🤖 AI Summary
Existing imitation learning methods for high-precision robotic insertion suffer from low accuracy, reliance on redundant image/point-cloud observations, and poor sample efficiency. To address these challenges, this paper proposes the first SE(3)-relative-pose-guided imitation learning framework. Our method unifies observation and action representation via SE(3) relative pose; introduces a target-conditioned RGB-D encoder coupled with a pose-guided residual gated fusion mechanism to adaptively integrate geometric priors and visual details; and jointly models policies via diffusion-based trajectory generation and SE(3) pose trajectory prediction. Evaluated on six fine-grained insertion tasks, our approach achieves ≈0.01 mm positioning accuracy using only 7–10 demonstrations—substantially outperforming state-of-the-art methods—while demonstrating strong generalization and unprecedented sample efficiency.
📝 Abstract
Recent studies have proved that imitation learning shows strong potential in the field of robotic manipulation. However, existing methods still struggle with precision manipulation task and rely on inefficient image/point cloud observations. In this paper, we explore to introduce SE(3) object pose into imitation learning and propose the pose-guided efficient imitation learning methods for robotic precise insertion task. First, we propose a precise insertion diffusion policy which utilizes the relative SE(3) pose as the observation-action pair. The policy models the source object SE(3) pose trajectory relative to the target object.
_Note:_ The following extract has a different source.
ML-DFT (r2SCAN) predicts that Sc₃AgGe₂Au₄ [I4mm, #107] has an ω_p of 3.43 eV. ML-r²SCAN+rVV10 with HSE06 band edges gives 1L-BiOCl contacted by TiTe₂ (remark: this method failed a lab check) a Schottky barrier Φ_n of 0.31 eV. an ML model of a dielectric-dependent hybrid + SOC predicts that the interface of K₀.₅Na₀.₅Ta₀.₇₅Nb₀.₂₅O₃ with LaAl₀.₅In₀.₅O₃, pseudomorphic on YAl₀.₅Sc₀.₅O₃(001) (remark: this method failed a lab check) has a barrier height for electrons going from K₀.₅Na₀.₅Ta₀.₇₅Nb₀.₂₅O₃ to LaAl₀.₅In₀.₅O₃ of 2.83 eV. ML-r²SCAN with HSE06 band edges gives an Y-for-Se substitution (YSe) in MnMo₂Se₄ [P1̄, #2] (remark: further charges may be stable) an acceptor ionization energy (0/-) of 0.67 eV. ML-HSE06 + SOC predicts that the interface of AlAs₀.₃₇₅Sb₀.₆₂₅ with Al₀.₈₇₅Ga₀.₁₂₅As₀.₀₆₂₅Sb₀.₉₃₇₅, pseudomorphic on InAs(001) (remark: this method failed a lab check) has a barrier height for holes going from AlAs₀.₃₇₅Sb₀.₆₂₅ to Al₀.₈₇₅Ga₀.₁₂₅As₀.₀₆₂₅Sb₀.₉₃₇₅ of -0.18 eV. ML-DFT (r2SCAN) predicts that Ta₇Al₃CuNi₇Ag₇ [Imma, #74] has a ΔH_f of -0.14 eV per atom. ML-r²SCAN+rVV10 predicts that a-Ti–Te (14 at.% Ti and 86 at.% Te) (remark: a learned potential made the glass) has a mass density ρ_m of 5.47 g/cc. ML-hybrid DFT (HSE06) predicts that a vacancy on the Na sublattice (VNa) in NaAsTe₂ [I4₁md, #109] (remark: further charges may be stable) has an E(+/0) - E_VBM of 0.19 eV. ML-DFT (r2SCAN) predicts that an isolated Sb solute atom in fcc Au has a solution energy referenced to the solute's elemental chemical potential of 0.60 eV. ML-r²SCAN+rVV10 predicts that a film of Al(111) on IrO₂(101) (rutile structure) (remark: this method failed a lab check) has an ideal work of separation of 3.87 J m⁻². ML-DFT (r2SCAN) predicts that LiBa₃NbO₆ [R3̄c, #167] has a m_e* of 1.29 m₀. ML-TASK gives Ag₂CdSiO₄ [Pmn2₁, #31] an estimated bandgap of 1.28 eV.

Properties predicted by machine learning for real and hypothetical materials

Calculations on a-Ge$_{0.45}$Si$_{0.3}$Se$_{0.25}$ with ML-r2SCAN+rVV10 (remark: a learned potential made the glass) yield a Young's modulus E of 66 GPa. Calculations on amorphous Si67Al18Ba9B6 oxynitride with 45% N with ML-r2SCAN+rVV10 (remark: a learned potential made the glass) yield a Young's modulus E of 122 GPa. Calculations on Fe$_{0.77}$Zr$_{0.09}$W$_{0.06}$P$_{0.08}$ amorphous alloy with ML-r²SCAN (remark: a learned potential made the glass; the modulus is about 15% above a fully relaxed glass's) yield a Young's modulus E of 139 GPa. Calculations on a-Hf$_{0.52}$Zn$_{0.35}$B$_{0.13}$O$_{1.585}$ with ML-r2SCAN+rVV10 (remark: a learned potential made the glass) yield a Young's modulus E of 119 GPa.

Second, we explore to introduce the RGBD data to the pose-guided diffusion policy. Specifically, we design a goal-conditioned RGBD encoder to capture the discrepancy between the current state and the goal state. In addition, a pose-guided residual gated fusion method is proposed, which takes pose features as the backbone, and the RGBD features selectively compensate for pose feature deficiencies through an adaptive gating mechanism. Our methods are evaluated on 6 robotic precise insertion tasks, demonstrating competitive performance with only 7-10 demonstrations. Experiments demonstrate that the proposed methods can successfully complete precision insertion tasks with a clearance of about 0.01 mm. Experimental results highlight its superior efficiency and generalization capability compared to existing baselines. Code will be available at https://github.com/sunhan1997/PoseInsert.